The return to flatness beginning in the early 19th century with Delacroix’s dabs followed by Manet’s bold outlines and then the retinal-occipital barrage of the Impressionists. Late Cezanne puts a nail in the coffin of illusions of pictorial depth. The oscillating picture plane returns to the surface of the canvas from the ultra-deep horizon of Altdorfer’s over-populated “Darius and Alexander”.
The dissolution of 500 years of entrenched spatial sleight-of-hand by Cezanne’s one-two punch: facture and passage and its enshrinement in Braquasso’s Cubism, aka: “Cezanne for Dummies”. Michael Karsouny knows this history and he has an intuitive grasp of Saussurean semiotics as he weaves his way across this bold canvas revealing his generation’s book-end to Cubism. If one is painting in the 21st century, you cannot not know Cubism.

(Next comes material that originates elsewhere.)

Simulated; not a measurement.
{"formula": "C3H3InO6", "space_group": "P6_3", "property": "point defect", "of": {"defect": "Sn on In's site"}, "method": {"name": "HSE06 supercell at one k-point, with the atoms held where r²SCAN+rVV10 left them after a search in PBEsol, and corrected for its size", "program": "VASP 6.6.1, with our DFT code for the band gap and the permittivities, and pydefect 0.10.1 for the correction"}, "notes": ["Charges from +1 to −1 were calculated, in a supercell of 156 atoms whose images lie 12.5 Å apart. There, at one mean-value k-point, away from Γ, VASP relaxed twelve defect structures with PBEsol, and then, with r²SCAN+rVV10, the best at each charge that the defect held. A relaxation stops, often at its first step in the second functional, once it is predicted to gain under 4 meV more in the first or 8 meV in the second, and that gain is counted. One that runs out of steps may have up to 50 meV left. The size correction (after Kumagai and Oba) uses a static permittivity of 4.6 to 5.0 by axis.", "Only the nearest neighbours are listed, so longer bonds may be left out.", "The remaining notes are on the crystal's structure and ground state.", "The gap in r²SCAN+rVV10 is typically 20 to 30% too narrow, by our tests."], "caution": "Some of these results are doubtful; see the notes after them.", "structure": {"cell": {"a": 12.521, "c": 6.734}, "sites": [["In", "6c", 0.0199, 0.3458, 0], ["H", "6c", -0.0148, 0.1419, 0.6744], ["H", "6c", 0.2039, 0.6971, 0.788], ["H", "6c", 0.2197, 0.5382, 0.268], ["C", "6c", 0.0802, 0.2182, 0.6601], ["C", "6c", 0.1251, 0.6066, 0.8239], ["C", "6c", 0.2243, 0.7639, 0.2827], ["O", "6c", 0.0196, 0.5775, 0.7601], ["O", "6c", 0.0477, 0.8485, 0.5531], ["O", "6c", 0.1124, 0.3187, 0.7478], ["O", "6c", 0.1469, 0.5374, 0.9313], ["O", "6c", 0.1555, 0.6815, 0.4043], ["O", "6c", 0.1736, 0.3647, 0.1812]], "relaxed_in": "r²SCAN+rVV10", "starting_structure": "a measured one from the Crystallography Open Database"}, "values": {"host_band_gap_eV": 6.8, "stable_charges": [1, -1], "transition_levels": [{"charges": "+1/-1", "above_valence_band_eV": 3.85, "below_conduction_band_eV": 2.96}]}, "ground_state": {"method": "r²SCAN+rVV10", "program": "our DFT code", "energy_above_hull_meV_per_atom": 130, "magnetic_order": "none"}, "notes_on_the_results": {"notes": ["VASP then ran HSE06 on three of the defect's structures and on the perfect cell, with the atoms held. Those are the states that were stable in r²SCAN or might become so, and the hybrid hasn't tested any other charge. The valence-band top is the perfect cell's highest level, moved by r²SCAN's step from its k-point to the true top, and the gap of 6.8 eV is HSE06's by our DFT code.", "As the Fermi level rises through the gap, the defect's charge goes from +1 to −1. (+1/−1) lies 3.85 eV above the valence-band top and 2.96 eV below the conduction-band bottom. It takes more than one electron at once (negative U), and there the charge 0 lies 0.24 eV higher.", "Counting from the valence-band top, the study from r²SCAN+rVV10's energies, in the same gap, has (+1/−1) at 3.78 eV.", "At a charge of +1, it has 6 O at 2.08 Å, where In had 6 O at 2.15 to 2.19 Å. At a charge of −1, it has 5 O at 2.24 to 2.51 Å, where In had 6 O at 2.15 to 2.19 Å (of which 1 O is now 2.94 Å away), and lies 0.3 Å off the site, and one O atom has moved 1.0 Å away from the defect's site.", "HSE06 often makes so wide a gap too narrow, by a few tenths of an eV or, in the widest, by over 2 eV, so levels may lie further from one edge or both than is given, and one just inside the true gap may be missed."], "on_the_method": {"known_error": "Twenty donors' levels were 0.13 eV from measured ones on average, but the eight deeper than 0.1 eV were 0.3 off and the worst 1.2."}}, "run_times": {"this_property": ["Our DFT code, r²SCAN single point, 2 runs (78 atoms): 17 s (16 k-points) and 25 s (54 k-points) on 16 vCPUs.", "Our DFT code, r²SCAN single point with band energies, 3 runs (78 atoms): from 13 s (16 k-points, bands at 3 k-points) to 29 s (16 k-points, bands at 28 k-points) on 16 vCPUs (AMD EPYC), summing to 61 s.", "Our DFT code, HSE06 single point (78 atoms, 12 k-points): 3.9 min on 32 vCPUs (Intel Xeon).", "Our DFT code, r²SCAN DFPT Γ-point phonons, permittivity and Born charges with their ground state (78 atoms, 16 k-points, further k-points of its own for the field's response): 7.1 min on 16 vCPUs (AMD EPYC).", "pydefect, finite-size charge corrections, 13 runs: 2 to 3 s each on 4 vCPUs, summing to 31 s.", "Its runs, timed or not, include those on the perfect crystal, and the semilocal search for the defect's structures."]}}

Every generation of painters since Picasso unveiled “Les Demoiselles d’ Avignon” delivers its bookend to Picasso’s paradigm-shifting masterpiece.
Karsouny’s “Ooza” is our monument, our re-statement of the destruction-creation of the Renaissance paradigm. Ontogeny (Karsouny’s painting for our moment) recapitulating phylogeny (the 200- year history of a return to flatness). This phylogeny must be studied by a serious painter. A painter cannot not know the history of the art. To destroy without knowing what one has destroyed is to create with blindness.
Karsouny knows the history of the narrative pictorial space he has marginalized here. He understands the heuristics of Western space-making: linear and aerial perspective, the spiraling, hierarchical composition, obsessive paint application, atelier-generated un-natural color choice, salon-scale, salon subject. “Ooza” is a monument to destruction-creation, a re-telling, a reiteration. This Omnimodern canvas communicates on a cascading hierarchy of symbols from garden-variety Freud-Jung-Maslow deep into his private semiotics of destruction-insemination. Karsouny injects our moment with this summation.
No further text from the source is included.